Prime Minister Shinzo Abe has hoisted “regional revitalization” as a key agenda of his administration since 2014 — in the face of continuing population flight from rural parts of the country to big cities, in particular the greater Tokyo area. One thing that triggered the policy was a warning by a private think tank that the exodus to major urban areas, if unchecked, would result in the disappearance of half of the nation’s municipalities by 2040. It was partly a response to criticism that his economic policies were benefiting only large companies in big metropolitan areas, leaving local economies in the rest of the country out of the loop — and was seen as an effort to woo rural voters in the nationwide series of local elections in April 2015.

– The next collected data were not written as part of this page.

r2SCAN meta-GGA predicts that Na₃P₁₁ (space group Pbcn, orthorhombic) has a computed E_g^dir of 2.03 eV.
r2SCAN meta-GGA gives Ca₃Sn₂Zn (space group Pnma, orthorhombic) a volume magnetization μ_0M of 0.017 T and a spin polarization P at the Fermi energy of 52 %.
r2SCAN+rVV10 shifted to the HSE06 gap gives C₃₂H₃₀N₄O₁₀ (space group P-1, triclinic) a direct-transition absorption onset at α = 1 × 10⁴ cm⁻¹ of 3.79 eV, a computed excess of the optical onset over the energy gap of 0.09 eV, a direct-transition absorption onset at α = 10 × 10⁴ cm⁻¹ of 4.09 eV, a direct optical absorption coefficient α at λ = 589 nm of 0.00 per μm and a limiting efficiency of a 0.5-micrometre-thick solar cell based on the direct absorption spectrum of 0.3 %.
r2SCAN+U gives CoGeO₆Ru (space group P-31c, trigonal) a closest Ge–O contact distance of 1.89 Å, a closest Ru–O contact distance of 1.92 Å and a closest Co–O contact distance of 2.09 Å.
r2SCAN meta-GGA predicts that Al₂BaIrMg (space group P4/mmm, tetragonal) has a magnetic moment per atom of 0.12 μB per atom.
r2SCAN meta-GGA gives Am₂FrLiO₄ (space group Cmcm, orthorhombic) a plasma frequency of 0.29 eV, a root mean square (RMS) electron velocity on the Fermi surface of 0.67 ×10⁵ m/s, a ρ_0 × λ of 445 ×10⁻¹⁶ Ω m², a smallest intraband plasma frequency of 0.23 eV, an ω_p,max of 0.35 eV and a resistivity–mean free path product along the best axis of 378 ×10⁻¹⁶ Ω m².
r2SCAN+rVV10 predicts that La₂NpTe₆Tl₃ (space group C2/m, monoclinic) has a 6d orbital population per Np atom (occupied states) of 2.0, a 5f orbital population per Np atom (occupied states) of 4.2, a mean energy of the filled neptunium 5f states measured from the valence band edge of -0.72 eV, a 5s orbital population per Te atom (occupied states) of 1.7, a mean energy of the filled tellurium 5s states measured from the valence band edge of -10.60 eV and a 5p orbital population per Te atom (occupied states) of 4.4.
r2SCAN meta-GGA predicts that Pd₂SbSc (space group I4/mmm, tetragonal) has a reflectivity (450 nm) of 50 %, a reflectivity (550 nm) of 55 %, a reflectivity (633 nm) of 57 % and a reflectivity (650 nm) of 57 %.
r2SCAN+U gives Co₂Na₃O₆Sb (space group C2/m, monoclinic) a second-order elastic constant C46 of 2.4 GPa.
r2SCAN meta-GGA gives AlCu₃Sc₄ (space group P4/mmm, tetragonal) an imaginary part of the dielectric constant due to interband transitions at 0.5 eV of 71, an imaginary part of the dielectric constant due to interband transitions at 0.75 eV of 24, an imaginary part of the dielectric constant due to interband transitions at 1 eV of 13, an imaginary part of the dielectric constant due to interband transitions at 1.25 eV of 12, an imaginary part of the dielectric constant due to interband transitions at 1.5 eV of 12 and an imaginary part of the dielectric constant due to interband transitions at 2 eV of 11.
r2SCAN meta-GGA predicts that CSe₅Y₆ (space group C2/m, monoclinic) has a shear modulus of elasticity of 49.9 GPa, a modulus of elasticity of 125 GPa, a Poisson's ratio (μ) of 0.25, a theoretical density of 5.70 g/cm³, a modulus of hydrostatic compression of 82.4 GPa and an elastic anisotropy (universal index) of 0.65.
r2SCAN meta-GGA predicts that BiRhSc₄ (space group P2₁/m, monoclinic) has a Bader volume averaged over Sc sites of 14.9 Å^3, a Bader volume averaged over Rh sites of 32.9 Å^3 and a Bader volume averaged over Bi sites of 41.3 Å^3.
r2SCAN meta-GGA gives YMgCo2Ge2 (space group P-3m1) a ⟨μ_spin(Co)⟩ including induced moments of 0.88 μ_B.
HSE06 hybrid DFT gives Cs₂NpSe₆Y₂ (space group C2/m, monoclinic) a computed bandgap of 2.48 eV.
r2SCAN meta-GGA predicts that Ni₂RhZn₄ (space group I4/mmm, tetragonal) has an EFG V_zz (Ni) of -1.41 ×10²¹ V/m², an EFG asymmetry (Ni) of 0.48, a magnitude of C_Q(Ni) of 5.54 MHz, a frequency of the uppermost Ni NQR line of 2.87 MHz, an EFG V_zz (Rh) of 2.39 ×10²¹ V/m² and an EFG asymmetry (Rh) of 0.00.
r2SCAN meta-GGA gives H₆OsSr₂ (space group Fm-3m, cubic) a pressure coefficient of the band gap dE_g/dP of 17.4 meV/GPa, a computed band gap volume deformation potential of -0.94 eV, a computed volume deformation potential of the minimum direct band gap of -1.63 eV and a modulus of hydrostatic compression of 54.3 GPa.
r2SCAN meta-GGA predicts that Al₉Cu₂Sr (space group I4₁/amd, tetragonal) has a real dielectric function ε_1(633 nm) of -27 and an ε_2 at 633 nm of 26.
r2SCAN meta-GGA predicts that IrO₅SrZn (space group C2/c, monoclinic) has an average partial charge on strontium by Bader partitioning of 1.67 e, an average partial charge on zinc by Bader partitioning of 1.35 e, an average partial charge on iridium by Bader partitioning of 2.32 e and an average partial charge on oxygen by Bader partitioning of -1.07 e.
HSE06 hybrid DFT gives LiMnBr4 (space group P-1) a computed bandgap of 1.50 eV.
r2SCAN+rVV10 gives double perovskite AgAsCl₆Cs₂ an energy above the convex hull of 0.0 meV per atom, a cohesive energy (E_coh) of 3.07 eV/atom and a theoretical density of 3.97 g/cm³.
r2SCAN meta-GGA predicts that 119Sn Mössbauer spectroscopy of Ir₄Sn₄Y₃ (space group Immm, orthorhombic) has a ⟨δ⟩ relative to CaSnO₃ or SnO₂ of 1.60 mm/s.
r2SCAN meta-GGA predicts that AuTm₂ (space group Pnma, orthorhombic) has a 5d orbital population per Tm atom (occupied states) of 2.1, a centre of gravity of the occupied Tm 5d states with respect to the Fermi energy of -1.88 eV, a 5d orbital population per Au atom (occupied states) of 9.4 and a centre of gravity of the occupied Au 5d states with respect to the Fermi energy of -5.28 eV.
r2SCAN meta-GGA predicts that Mn₃Ni₁₂V (space group P4/mmm, tetragonal) has a largest magnetic moment from the spin density integrated over an atomic sphere of 3.61 μ_B.
r2SCAN meta-GGA gives YPd3Zn9 (space group C2/m) an imaginary part of the dielectric constant due to interband transitions at 3 eV of 8.5 and an imaginary part of the dielectric constant due to interband transitions at 5 eV of 6.3.
r2SCAN meta-GGA predicts that Ni₉Si₂V (space group P4/mmm, tetragonal) has a 3d orbital population per V atom (occupied states) of 3.9, a centre of gravity of the occupied V 3d states with respect to the Fermi energy of -3.11 eV, a 3d orbital population per Ni atom (occupied states) of 8.9, a centre of gravity of the occupied Ni 3d states with respect to the Fermi energy of -2.47 eV, a 3p orbital population per Si atom (occupied states) of 3.1 and a centre of gravity of the occupied Si 3p states with respect to the Fermi energy of -5.31 eV.
r2SCAN meta-GGA gives Al₂CaGaZn (space group I4mm, tetragonal) an average interband dielectric loss factor ε″ over the 800–2500 nm band of 17.
r2SCAN+rVV10 predicts that PuHCl (space group R-3m) has a hole effective mass m_h* in the (001) plane of 2.1 m0.
r2SCAN meta-GGA gives La₄Pt (space group I4/m, tetragonal) a ρλ product along the least favorable axis of 25.9 ×10⁻¹⁶ Ω m².
r2SCAN meta-GGA gives As₂K₄O₁₆U₃ (space group P2₁/c, monoclinic) an energy above the convex hull of 0.0 meV per atom, a cohesive energy (E_coh) of 5.43 eV/atom, a theoretical density of 5.07 g/cm³ and a SOC-corrected formation energy of -2.608 eV/atom.
r2SCAN meta-GGA predicts that Ag₂AuBa₆Pd (space group P2₁/c, monoclinic) has a density of states at the Fermi level with spin-orbit coupling of 0.66 per eV per atom.
r2SCAN+rVV10 predicts that C₆H₅AsN₂S₂ (space group P-1, triclinic) has a splitting of the top two valence bands of 0.16 eV.
HSE06 hybrid DFT predicts that As₃Be₃ClLi₄O₁₂ (space group P-43n, cubic) has a computed bandgap of 6.60 eV.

Two years on, the policy almost appears to have been sidelined from the administration’s main agenda. Some of the prefectural governors who took part in an annual conference held late last month complained that they “rarely hear” the slogan these days — likely as the administration shifts its emphasis to one new political catch phrase after another. A resolution adopted at the governors’ conference — calling for the promotion of efforts to generate the population flow to regions other than large metropolitan areas and the transfer of government agencies and institutions out of Tokyo as a national strategy — testifies to their frustration that such efforts touted by the national government have in fact made little progress.

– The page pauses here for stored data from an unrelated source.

Crystal	Symmetry	Method	Remark	Result
SnGe2SiSe8	#81	TASK	-	hole mass (harmonic mean over directions) 0.586 m_e
SrSbO2Cl	#63	DFT (PBEsol)	-	hole mass (harmonic mean over directions) 2.471 m_e; shear modulus (Hill average) 27.67 GPa; Young's modulus (Hill average) 70.88 GPa; Poisson's ratio (Hill average) 0.281; longitudinal speed of sound in a polycrystal 4.254 km/s; transverse speed of sound in a polycrystal 2.348 km/s
CsLiHfBr4Cl2	#5	SG4	doubtful	hole mass (harmonic mean over directions) 6.072 m_e
LiYS2	#160	rSCAN	-	hole mass (harmonic mean over directions) 0.639 m_e
Be2Si2As3P	#5	DFT (PBEsol)	-	hole mass (harmonic mean over directions) 0.256 m_e; shear modulus (Hill average) 61.41 GPa; Young's modulus (Hill average) 148.8 GPa; highest zone-centre vibration of the computed cell 575.4 cm⁻¹; energy of mixing from BeSiP2 and BeSiAs2 in the I-42d structure 3.423 meV/atom; Poisson's ratio (Hill average) 0.212
MgHgZn2Te4	#115	r2SCAN+D4	-	hole mass (harmonic mean over directions) 0.240 m_e
In2Al2GaP4As	#44	MVS	-	hole mass (harmonic mean over directions) 0.384 m_e
Co4As3PSeS3	#146	DFT (r2SCAN)	-	hole mass (harmonic mean over directions) 0.469 m_e; highest zone-centre vibration of the computed cell 405.2 cm⁻¹; energy of mixing from Co4P4SeS3 and Co4As4SeS3 in the R3 structure -2.342 meV/atom
K2NaSbS2Se2	Fmm2	DFT (PBEsol)	-	hole mass (harmonic mean over directions) 1.064 m_e; shear modulus (Hill average) 6.61 GPa; Young's modulus (Hill average) 17.65 GPa; highest zone-centre vibration of the computed cell 348.0 cm⁻¹; Poisson's ratio (Hill average) 0.336; longitudinal speed of sound in a polycrystal 2.827 km/s
Mg4Cd2Te3S3	#1	TASK	-	hole mass (harmonic mean over directions) 0.719 m_e
KVCl6	#148	DFT (r2SCAN)	doubtful	hole mass (harmonic mean over directions) 2.515 m_e
Ga2SiSe	#122	TM	doubtful: the cell isn't fully relaxed	hole mass (harmonic mean over directions) 0.205 m_e
Ag2POF5	#44	r2SCAN+D3(BJ)	doubtful	hole mass (harmonic mean over directions) 9.333 m_e
CuAgCdSnS2Se2	#1	r2SCAN+D3(BJ)	doubtful: the gap is so narrow that the bands may be inverted	hole mass (harmonic mean over directions) 0.151 m_e
MgAg2SnSSe3	#8	HLE17	doubtful	hole mass (harmonic mean over directions) 0.498 m_e
InGaAlAs3	#44	DFT (r2SCAN)	-	hole mass (harmonic mean over directions) 0.163 m_e
LiLa2CuO2S2	#115	AM05	-	hole mass (harmonic mean over directions) 0.772 m_e
CdIn4P4S	#160	DFT (PBEsol)	-	hole mass (harmonic mean over directions) 0.138 m_e; shear modulus (Hill average) 29.11 GPa; Young's modulus (Hill average) 76.03 GPa; elastic constant C11 111.7 GPa; elastic constant C12 45.54 GPa
Cd2Mg3ZnO6	#1	DFT (r2SCAN)	doubtful	hole mass (harmonic mean over directions) 0.997 m_e
HfSi2C3	#156	DFT (r2SCAN)	-	hole mass (harmonic mean over directions) 2.046 m_e
NaSr2InI6	R3	DFT (r2SCAN)	-	hole mass (harmonic mean over directions) 6.132 m_e; highest zone-centre vibration of the computed cell 128.3 cm⁻¹
Cs2NiPdCoS4	#12	DFT (r2SCAN)	doubtful	hole mass (harmonic mean over directions) 3.884 m_e
Ga2AlPAs2	#156	WC	-	hole mass (harmonic mean over directions) 0.140 m_e
RbK4AgSb2	R-3m	vdW-DF3-opt1	-	hole mass (harmonic mean over directions) 0.811 m_e
Ruddlesden–Popper Ba3Hf2S7	#139	TASK	-	hole mass (harmonic mean over directions) 0.879 m_e
MgSiO3	P21/m	DFT (PBEsol)	-	hole mass (harmonic mean over directions) 5.474 m_e
ordered Mg0.5Zn0.5Se	#160	DFT (PBEsol)	-	hole mass (harmonic mean over directions) 0.309 m_e; shear modulus (Hill average) 19.78 GPa; Young's modulus (Hill average) 53.02 GPa; elastic constant C11 87.49 GPa; elastic constant C12 40.94 GPa
Rb2K2Au4Se3S	Imm2	DFT (PBEsol)	-	hole mass (harmonic mean over directions) 0.759 m_e; highest zone-centre vibration of the computed cell 328.5 cm⁻¹; energy of mixing from RbKAu2S2 and RbKAu2Se2 in the Amm2 structure 2.522 meV/atom
CaYCuS3	C2/m	DFT (PBEsol)	-	hole mass (harmonic mean over directions) 0.476 m_e; shear modulus (Hill average) 36.28 GPa; Young's modulus (Hill average) 91.52 GPa; Poisson's ratio (Hill average) 0.261; longitudinal speed of sound in a polycrystal 5.324 km/s
RbLiTlSb	#160	DFT (r2SCAN)	-	hole mass (harmonic mean over directions) 0.428 m_e
Na2Al2S3Te	C2	vdW-DF3-opt2	doubtful	hole mass (harmonic mean over directions) 1.508 m_e
Na2SrSiO4	#121	DFT (PBEsol)	-	hole mass (harmonic mean over directions) 3.603 m_e; shear modulus (Hill average) 23.77 GPa; Young's modulus (Hill average) 64.53 GPa; elastic constant C11 159.6 GPa; elastic constant C12 6.96 GPa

Unless greater government efforts are made to get concrete results, the regional revitalization agenda could fizzle out as a temporary political fad — even though the problem it sought to address requires sustained long-term policy efforts.

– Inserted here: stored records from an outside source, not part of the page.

Formula, Symmetry, Case, Theory, Remark, Result
hydroxylated monoclinic ZrO₂(-111) surface (4.5 bridging OH/nm²), -, "surface Zr atom (bonded to 6 O, and to O of the adsorbate; 1.5 Å below the adsorbate-free surface's top heavy atom) beside the adsorbed product of the step O-Zr(NEtMe)3* + H2O → O-Zr(NEtMe)2(OH)* + HNEtMe (earlier: Zr(NEtMe)4 binds at O-H and loses NEtMe as HNEtMe), at a coverage of 0.75/nm²", r²SCAN on r²SCAN+rVV10 geometries, the product may have lower forms, "Q_Bader of Zr (ground state) 2.67 e; final-state partial charge on Zr from Bader analysis, including the charge of the core hole 2.73 e"
hydroxylated (-111) surface of monoclinic HfO₂ with 2.3 terminal and 2.3 bridging OH groups per nm², -, "Zr atom (in C6H18N3Zr; bonded to 3 N, and to 2 O of the surface) of reacted Zr(NMe2)4 (split into C6H18N3Zr (on Hf and O) and C2H7N (with H from the slab, with no bond to the surface)), at a coverage of 0.76/nm²", r²SCAN on r²SCAN+rVV10 geometries, other products may be lower, "Q_Bader of Zr (ground state) 2.43 e; final-state partial charge on Zr from Bader analysis, including the charge of the core hole 2.37 e; adsorbate's uptake of Bader electrons in response to core ionisation (overstates the charge transfer) 0.39"
ordered Hf₀.₅Zr₀.₅O₂, "Pc, no. 7", "C–Si complex (C(O)–Si(Hf)), polar orthorhombic phase, Hf and Zr in alternate (001) planes, charge -2, on the O site with 2 Hf at 2.13 to 2.25 Å and 2 Zr at 2.13 to 2.26 Å, atom: Zr with 6 O at 2.11 to 2.40 Å and 1 C at 2.17 Å, 2.2 Å from the defect", DFT (r2SCAN), -, QTAIM atomic charge of Zr in the ground state 2.52 e; defect-induced change in the Bader charge on zirconium -0.15 e
"Si(100)-(2×1), with one OH and one H on each dimer, and every OH on the same side of the row", -, "Zr atom (in C11H24N3Zr; bonded to 3 N and 5 C, and to O of the surface) of reacted ZrCp(NMe2)3 (turned into C11H24N3Zr (with H from the slab, on O)), coverage 0.85 per nm²", r²SCAN on r²SCAN+rVV10 geometries, "other products may be lower; less sure, as electrons probably drifted into a level that the hole pulls down", "final-state partial charge on Zr from Bader analysis, including the charge of the core hole 2.26 e; adsorbate's uptake of Bader electrons in response to core ionisation (overstates the charge transfer) 0.28"
amorphous ZrO₂ layer between (001)-oriented TiN electrodes with an additional 5.2 oxygen atoms per square nanometre, -, Zr atom (bonded to 6 O at 2.07 to 2.24 Å and 1 N at 2.71 Å; 2.7 Å into the amorphous ZrO2 from the electrode's outer plane) in a stack, DFT (r2SCAN), one small model of the interface, "topological (Bader) charge of Zr in the ground state 2.67 e; change in the atom's electron count on creating its core hole, for bands within about 1 eV of the Fermi level 0.36"
W(001)/Hf₀.₅Zr₀.₅O₂/W(001) heterostructure with Hf₀.₅Zr₀.₅O₂ in the orthorhombic phase, -, Zr atom (bonded to 5 O at 1.90 to 2.10 Å; 3.5 Å into the orthorhombic Hf0.5Zr0.5O2 from the electrode's outer plane that the polarization points away from) in a stack, DFT (r2SCAN), one small model of the interface, "topological (Bader) charge of Zr in the ground state 2.59 e; change in the atom's electron count on creating its core hole, for bands within about 1 eV of the Fermi level 0.72"
one Zr atom on free-standing graphene with a trivacancy, -, where it lands, r²SCAN+rVV10, -, QB(Zr) 2.08 e; atomic moment of zirconium by Hirshfeld analysis 0.00 μ_B; net spin magnetization 0 μ_B; distance of closest approach between Zr and C atoms 2.10 Å
SiC, "F-43m, no. 216", "Zr_Si at the (111) intrinsic stacking fault, net charge 0 e", r²SCAN (VASP), -, "Bader charge of Zr at the site nearest the fault plane 2.0 e; closest zirconium–carbon contact at the position nearest the plane of the fault 2.112 Å; distance of the Zr atom from its nominal position when occupying the site nearest the fault plane 0.08 Å; net atomic charge of Zr from Bader analysis, far from the fault 2.0 e; distance from Zr to its nearest C neighbor in the bulk-like region far from the fault 2.106 Å; off-center displacement of Zr far from the fault 0.01 Å"
α-cristobalite SiO₂(101) surface with 4.9 single silanol groups per nm², -, "Zr atom (in C7H12NZr; bonded to H, N and 5 C, and to O of the surface) of the adsorbed product of the step O-Zr(C5H5)(NMe2)2* → O-ZrH(C5H5)(NMe2)* + MeN=CH2 (earlier: ZrCp(NMe2)3 binds at O-H and loses NMe2 as HNMe2), at a coverage of 0.61/nm²", r²SCAN on r²SCAN+rVV10 geometries, the product may have lower forms, "Q_Bader of Zr (ground state) 2.26 e; final-state partial charge on Zr from Bader analysis, including the charge of the core hole 2.14 e; adsorbate's uptake of Bader electrons in response to core ionisation (overstates the charge transfer) 0.24"
a-Si₃N₄ surface at coverages of 4.3 nm⁻² for NH₂ and 4.3 nm⁻² for NH, -, "Zr atom (bonded to 3 N and 5 C, and to N of the surface) of intact adsorbed ZrCp(NMe2)3, at a coverage of 0.86/nm²", r²SCAN on r²SCAN+rVV10 geometries, "one small patch, and a learned potential made the glass; the surface is metastable, as it has a lower form; partly dissociated, with a bond stretched by over 18%; a bond of the surface opens", "Q_Bader of Zr (ground state) 2.29 e; final-state partial charge on Zr from Bader analysis, including the charge of the core hole 2.15 e; adsorbate's uptake of Bader electrons in response to core ionisation (overstates the charge transfer) 0.20"
TiN(111)/o-Hf₀.₅Zr₀.₅O₂/TiN(111) capacitor, -, "Zr atom (bonded to 4 O at 2.18 to 2.74 Å, 1 N at 2.19 Å and 1 Al at 3.12 Å; bonded to the added Al; 2.5 Å into the orthorhombic Hf0.5Zr0.5O2 from the electrode's outer plane that the polarization points towards) at Al on Ti's site (in the electrode's outer plane that the polarization points towards) in a stack", DFT (r2SCAN), one small model of the interface; includes a wider rearrangement of the stack; atoms move off their sites; the stack's own moments are left out, "topological (Bader) charge of Zr in the ground state 1.93 e; change in the atom's electron count on creating its core hole, for bands within about 1 eV of the Fermi level 1.10"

The administration’s push to move government institutions outside of Tokyo — expected to serve as a catalyst to disperse economic activities outside the capital area — has so far produced little except for a plan to transfer the Cultural Affairs Agency to Kyoto “within several years,” nor has its call on private-sector companies to relocate their headquarters functions out of big metropolitan areas.
The concentration of people and economic activities in Tokyo has not been reversed but is even gaining speed. According to the Internal Affairs and Communications Ministry’s 2015 demographics report, only eight of the nation’s 47 prefectures gained population last year, with the 39 others suffering a decline. The greater Tokyo metropolitan area — also comprising Saitama, Chiba and Kanagawa — have had population gains for 20 years in a row, with the margin of the increase — nearly 120,000 last year — expanding for the fourth consecutive year. A separate data showed that the three large metropolitan areas — the greater Tokyo and the areas around Nagoya and Osaka — combined account for more than half the nation’s population for 10 years in a row, though greater Tokyo was the only one among the three areas that saw a population gain last year. The government’s target of balancing the population inflow and outflow in the greater Tokyo area by 2020 seems nowhere in sight.
These trends may not be reversed anytime soon. But the government’s own initiatives at relocating its organizations out of Tokyo are also falling short. Of the 69 central government agencies and independent administrative bodies whose relocation was courted by 42 prefectures, only the transfer of the Cultural Affairs Agency, except for minimum staff responsible for Diet affairs, to Kyoto — on condition that the prefecture covers a sizable portion of the cost of relocating — has been the major achievement agreed on so far. A decision on another candidate, the Consumer Affairs Agency — possibly to Tokushima Prefecture — has been shelved for three more years.
The government created an incentive system to encourage businesses to move their headquarter functions out of Tokyo, slashing corporate taxes for firms that complied. Ibaraki, Toyama, Ishikawa, Okayama and Fukuoka introduced tax credits for businesses that relocated some of their head office functions to their prefectures. But most Tokyo-based companies remain reluctant. A survey last year by Keidanren (Japan Business Federation) showed that 93 percent of 147 such firms said they have no plans to move. A recent Nikkei daily report, quoting a survey by Teikoku Databank, said that a record number of companies instead shifted their headquarter functions to the greater Tokyo area in 2015 to take advantage of the growing labor market and business opportunities.
The Abe administration’s regional revitalization policy has consisted mainly of the national and local governments devising comprehensive strategies to reverse the population exodus by promoting local industries and tourism to generate more jobs, and the creation of new grants to pay for such efforts by the local governments — which totaled ¥100 billion in fiscal 2016.
The policy’s paltry results after two years leaves one wondering whether the government’s distribution of grants to prefectures and municipalities after assessing their plans is enough. If it’s really serious about reversing the accelerating trend of concentration of economic activities in Tokyo — and sustaining regional economies by creating more jobs in those areas to halt the population exodus, the administration needs to come up with stronger initiatives.